Required action:
Use the forum thread on email clients to answer these questions.
1. Which protocol must the email client support, according to the opening post?
2. What web address is given for the mutt page?
3. Which version of S-mailx does the last poster use?

Excerpt to read:
──────────────────────────────
Solved Email Client Recommendation (Thunderbird Alternative)

So as of recent Thunderbird on FreeBSD has taken a nosedive. Especially now that I can't run it without dbus, which I don't want on my computer.

So, does anyone have any suggestions for me? I need one that supports IMAP, I don't need contacts or calendar support. Something basic, something that doesn't require pulling in a full DE. GTK2 preferred but I'm open to anything really. I dislike Evolution and Kmail, so I'm not gonna go for those, but anything else you can suggest?
 
Yeah I forgot to say I'd prefer something that isn't text-based. Not that I have any aversion to text-based programs but I prefer for this type of program to be graphical.
 
I haven't used it in many years, but claws or mail/sylpheed (one was a fork of the other, I think) used to be pretty good. As for text clients, I have to recommend mutt. The biggest issue I have right now is that I am too lazy to figure out the syntax of imap-filter (or whatever it's called) to get filtering working well with imap. (Also, not sure of the exact port names of claws or sylpheed either, apologies).

If you did say, the heck with it, I'm going to go back to a text client, I'll recommend my own mutt page at https://srobb.net/mutt.html :)
 
I use version 14.8.12 of S-mailx which is the last version supporting IMAP (most recent release 14.9 has no IMAP support and 14.8.14 compiles without IMAP on BSDs due to certain dev decisions). S-mailx is the fork of abandoned mail/heirloom-mailx which was never ported to FreeBSD. Anybody remember the teTeX vs TexLive fiasco when FreeBSD kept teTeX in ports three almost 10 years after the teTeX project ceased to exist not to hurt the feelings of Hiroki Sato. Well mail/heirloom-mailx is new teTeX.
──────────────────────────────
Provided records:
Simulation summary

Compound  Symmetry  Method  Calculated band gap [eV]  experiment
Li2RaBaH6  P4/mmm  HSE06  3.22  -
TlAlSi2As4  Ima2  HSE06+D3  1.37  -
ZnGaAsI  P63/mmc  HSE06+D3  1.42  -
Y3Zr7Pt6  Amm2  r2SCAN  0.00  -
KAg2ScCl6  P21  r²SCAN+rVV10  3.20  -
Sc2O2Se  P-3m1  HSE06  2.10  -
Li3(TeO3)(OH)  P21/m  HSE06  5.01  -
AlPO4  Cmcm  HSE06  7.26  AlPO4 (phase not stated): optical gap = 8.1 eV
GeAsSe  Pnna  HSE06  2.30  -
Ti2Au2C  P-3m1  r2SCAN  0.00  -
Tl2AlTeI3  P-1  r²SCAN+rVV10  2.04  -
SrCaO2  R-3m  HSE06  4.94  -
alpha-AlO(OH)  -  DD-r²SCANH  9.87  -
Cs2Ag3TeBr3  Pmm2  r²SCAN+rVV10  0.62  -
rock-salt RbCl  Fm-3m  HSE06  6.35  band gap = 8.2 eV (rocksalt, 80 K, direct, Γ15(3/2)-Γ1 interband threshold, optical absorption)
Th3CN2  P-3m1  r2SCAN  0.00  -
──────────────────────────────
Answer to the problem:
1. IMAP
2. https://srobb.net/mutt.html
3. 14.8.12